The paths are uneven and stony, but they are often as wide as a pavement. You do not fall into the gutter when you walk along a pavement, except occasionally after a heavy night, and no one is drinking millet wine anymore. But at least one of our group has serious acrophobia and literally needs to hold the hand of one of our guides.

One thing that surprised me was just how dusty the tracks were. And not just ordinary dust – there is a lot of yak dung in there, which means there is a lot of yak dung in your lungs. Soon sit-down toilets are a thing of the past. There are no flushing toilets and in the morning the water is frozen. The trekking is tiring and the nights are cold. We would arrive at teahouses – lodges with hardboard walls with gaps – and I would spread out the sleeping bag I had hired in Kathmandu and climb in.

We pass memorials to those for whom Everest would be their final resting place. We pass trekkers forced to turn back by acute mountain sickness. We meet three men who made it to EBC, but they have all been ill and tell us EBC was unbearably cold. And then we fall ill, one after another – headache, stomach upset, loss of appetite, but no one is for turning back, not yet.

Me and one of the women suffer from MS - not mountain sickness but mushroom soup. I can no longer keep solid food down. For four days I march on on Fanta orange juice and a fabulous mix of drugs for nausea, for my leg injury and Diamox to help prevent or reduce mountain sickness. We are above the tree line. The land is bare but for occasional shrubs. And the snowy mountains tower silently above us always. Helicopters fly below us, vultures swoop overhead.

At our second last lodge we hear that a Japanese trekker died in his sleep two nights earlier. Next morning I discover he was 62. One of the younger guys in our group is suffering blurred vision and has to be taken down the mountain.
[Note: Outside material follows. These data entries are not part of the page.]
DFT results

Crystal, Space group, Theory, Formation energy per atom [eV/atom]
RhSc8Sn2, Immm, r2SCAN, -0.51
BaCa4Pd2, Ima2, r2SCAN, -0.39
LuO6PuRa2, Fm-3m, r2SCAN, -3.31
Au12CrPd3, P4/mmm, r2SCAN, -0.08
compound	system	theory	remark	result
a-SiO2 (4.1 OH/nm²)	N atom (in C5H15N2Si; bonded to 2 C and Si) of the adsorbed product of the step O-H* + SiMe2(NMe2)2 → O-SiMe(NMe2)2* + CH4, adsorbed at a surface density of 0.69 × 10¹⁴ per cm²	r²SCAN ΔSCF on r²SCAN+rVV10 geometries	its lab check passed, but had no case like this; one small patch, and a learned potential made the glass; the surface is metastable, as it has a lower form; the product may have lower forms	core-level N 1s binding energy (from the vacuum level of the adsorbate-free surface, calibrated to one measured line) 403.93 eV
Rh(111) (clean surface)	N atom (in C2H6NSi; bonded to 2 C and Si) of reacted SiH3(NMe2) (split into C2H6NSi (on Rh) and 3 × H (on Rh)), adsorbed at a surface density of 1.01 × 10¹⁴ per cm²	r²SCAN ΔSCF on r²SCAN+rVV10 geometries	its lab check passed, but had no case like this; other products may be lower	core-level N 1s binding energy (from the Fermi level, calibrated to one measured line) 398.31 eV
AlN(10-10) with one NH2 adsorbed at each top-layer Al site and one H at each top-layer N site	surface N atom (bonded to 3 Al, and to Al of the adsorbate; 1.7 Å below the adsorbate-free surface's top heavy atom) beside the adsorbed product of the step N-H* + AlMe3 → N-AlMe2* + CH4, adsorbed at a surface density of 1.08 × 10¹⁴ per cm²	PBEsol ΔSCF on r²SCAN+rVV10 geometries	its lab check passed, but had no case like this; the product may have lower forms	core-level N 1s binding energy (from the vacuum level of the adsorbate-free surface, calibrated to one measured line) 400.98 eV; core-level N 1s binding-energy shift (relative to the substrate's own line) 0.04 eV
NH2- and NH-covered beta-phase Si3N4(0001) (6.0 and 6.0 per nm², respectively)	surface N atom (bonded to 2 Si, and to Hf of the adsorbate; 1.5 Å below the adsorbate-free surface's top heavy atom) beside the adsorbed product of the step Hf-N-H* + AlCl3 → Hf-N-AlCl2* + HCl (earlier: HfCl4 binds at N-H and loses Cl as HCl, then NH3 replaces the grafted group's Cl with NH2, releasing HCl (three times)), adsorbed at a surface density of 0.67 × 10¹⁴ per cm²	PBEsol ΔSCF on r²SCAN+rVV10 geometries	its lab check passed, but had no case like this; the product may have lower forms	core-level N 1s binding energy (from the vacuum level of the adsorbate-free surface, calibrated to one measured line) 399.67 eV; core-level N 1s binding-energy shift (relative to the substrate's own line) -0.88 eV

He was one of only two who were not taking Diamox. We ask our guide if people have ever died on his trips. He shrugs. “Sometimes,” he says, adding that helicopter rescue is much more common.

Six of us and two guides push on to Everest - base camp where 19 people died in an avalanche in 2015; and the sight of the summit and the deadly Khumbu icefall, the first and for some the last stage in an ascent of the mountain. Six out of seven of us make it and Robbie fulfils a dream. I heard of a group of 36 where only half made it. There is no wind and it is warmer than Edinburgh on the day we reach base camp. I collapse on a heap of rocks and prayer flags. My sister will later tell me that it looks like I am lying on a rubbish tip.
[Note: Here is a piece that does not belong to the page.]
Simulation summary

Calculations on the reaction [C5H9O2]* + HfCl4 → Cl* + [C5H9O2]HfCl3* at a full inhibitor layer of pivalic acid (bound by tBuCOOH → C5H9O2* + ½ H2; 3.8 per nm²), less one molecule per cell, on clean (0001) surface of ruthenium (1.57 nm² cell) with r2SCAN+rVV10 (remark: not checked against measurements; other bonds change too) yield a reaction energy (from the separated reactants to the adsorbed products) of -2.76 eV. Calculations on the reaction CF3C2H4SH → C3H4F3S* + H* (by C-H scission) on bare Mo(110) (1.12 nm² cell) with optB88-vdW//r2SCAN+rVV10 (remark: not checked against measurements) yield a reaction energy (from the separated reactants to the adsorbed products, with the surface annealed) of -1.96 eV.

And so we trek back to Lukla in half the time. The trails are busier now with new trekkers and we pass in the other direction. We are dirty, bearded, blooded, like vets who have completed their tour of duty and are going home. The last short leg is meant to take an hour and a quarter. We do it in 45 minutes.
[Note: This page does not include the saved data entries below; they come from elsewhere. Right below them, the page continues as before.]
monoclinic CaP4(010) surface (P21/c), 5.2 Å slab | BLYP | ionization potential: 4.9 eV
monoclinic TeSe3O8 (C2) | r²SCAN (remark: doubtful: the cell and its end members may not have kept one structure) | energy of mixing from TeO2 and SeO2 in the P41212 structure: -10.84 meV/atom
tetragonal ZnRh5W4(110) surface (P4/mmm), 3.9 Å slab | GGA-PBEsol | work function: 4.7 eV
orthorhombic Ga2IrHf5 (Fmmm), neutral Hf vacancy (VHf) (4-fold site), calculated in a cell of 32 atoms | SOGGA | density of states within about 0.4 eV of the Fermi level: 1.003 states/eV per atom
wurtzite InSb (P63mc) | PBEsol0 | volume: 34 Å³/atom [observed: InSb (F-43m): volume = 34.12 Å³/atom (diffraction)]
Nb2VCN2 (P3m1), F substituting for C (6-fold site), 1 in 8 | HSEsol | density of states within about 0.4 eV of the Fermi level: 0.263 states/eV per atom
TiAg2Al (P4/mmm), (110) surface, 8.4 Å film | r²SCAN | work function: 4.3 eV
orthorhombic In2Te(010) surface (Cmcm), 19.4 Å slab | MS0 | density of states within about 0.2 eV of the Fermi level: 0.342 states/eV per atom
tetragonal Zn7PtSr2 (P-4m2), neutral Zn vacancy (VZn) (site 5 of 5), calculated in a cell of 30 atoms | TASK | density of states within about 0.4 eV of the Fermi level: 0.375 states/eV per atom
cubic MoW2Ta (Fm-3m) | HSE (remark: doubtful: it includes the strain energy of another functional's geometry) | formation energy: -0.1 eV/atom
tetragonal Ru4WTa5(110) surface (P4/mmm), 4.5 Å slab | r²SCAN | surface energy: 2.4 J/m2
orthorhombic InZnNO (Pca21) | r²SCAN | formation energy: -0.9 eV/atom
Ti5Si3 (P63/mcm), Na substituting for Ti (15-fold site), 1 in 20 | r²SCAN | substitution energy: 2.9 eV
tetragonal FeSi2, Pt substituting for Si (PtSi), x_Pt = 6.25% | WC | density of states within about 0.4 eV of the Fermi level: 0.396 states/eV per atom
hexagonal La3CSb (P63/mmc) | GGA-PBEsol | density of states within about 0.2 eV of the Fermi level: 0.947 states/eV per atom | shear modulus (Hill average): 25.28 GPa | Young's modulus (Hill average): 65.35 GPa | elastic constant C11: 90.58 GPa | elastic constant C12: 47.25 GPa | elastic constant C13: 23.04 GPa
B-Ta2O5(001) surface, 10.7 Å slab | GGA-PBEsol | electron affinity: 5.6 eV [observed: Ta2O5 (phase not stated): electron affinity = 3.3 eV]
Mn2PtO6 (P42/mnm)
functional: r2SCAN
magnetization M: 0.0 μB per atom

FeCo2B (Pmc21)
functional: PBE
magnetization M: 1.1 μB per atom

Mn3Rh (Immm)
functional: r2SCAN
magnetization M: 0.0 μB per atom

RhAl2 (Pnma)
functional: r2SCAN
ΔE_f: -0.8 eV/atom

Ba2AgAuSb2 (P-6m2)
functional: PBE
magnetization M: 0.0 μB per atom

K2Te5 (Cmcm)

We are due to fly back to Kathmandu early next morning when news comes through of a crash and 50 dead. And yet the airport is open next day. We are standing on the tarmac when a flight comes in, waiting for passengers to get off. The propellers keep spinning. It is less than a minute between us getting on the plane and it running down the runway that ends in oblivion. It is like a brilliant, adrenaline-pumping, white-knuckle ride. We are in the air with runway to spare. We are flying low over the mountains. And we are alive.

FACTBOX

Intrepid arrange treks to Everest Base Camp throughout the year, with the exception of the rainy season from mid-June to mid-August, with prices dependent on numbers, £850-£1,350.

I arranged flights on line through Netflights – UK to Kathmandu, via Doha with Qatar Airways, and UK legs with FlyBe. It did take about 27 hours each way, with six hours in Doha in the middle of the night on the way back, but only £516 in total.

Good three-star hotels in Kathmandu cost as little as £25 a night.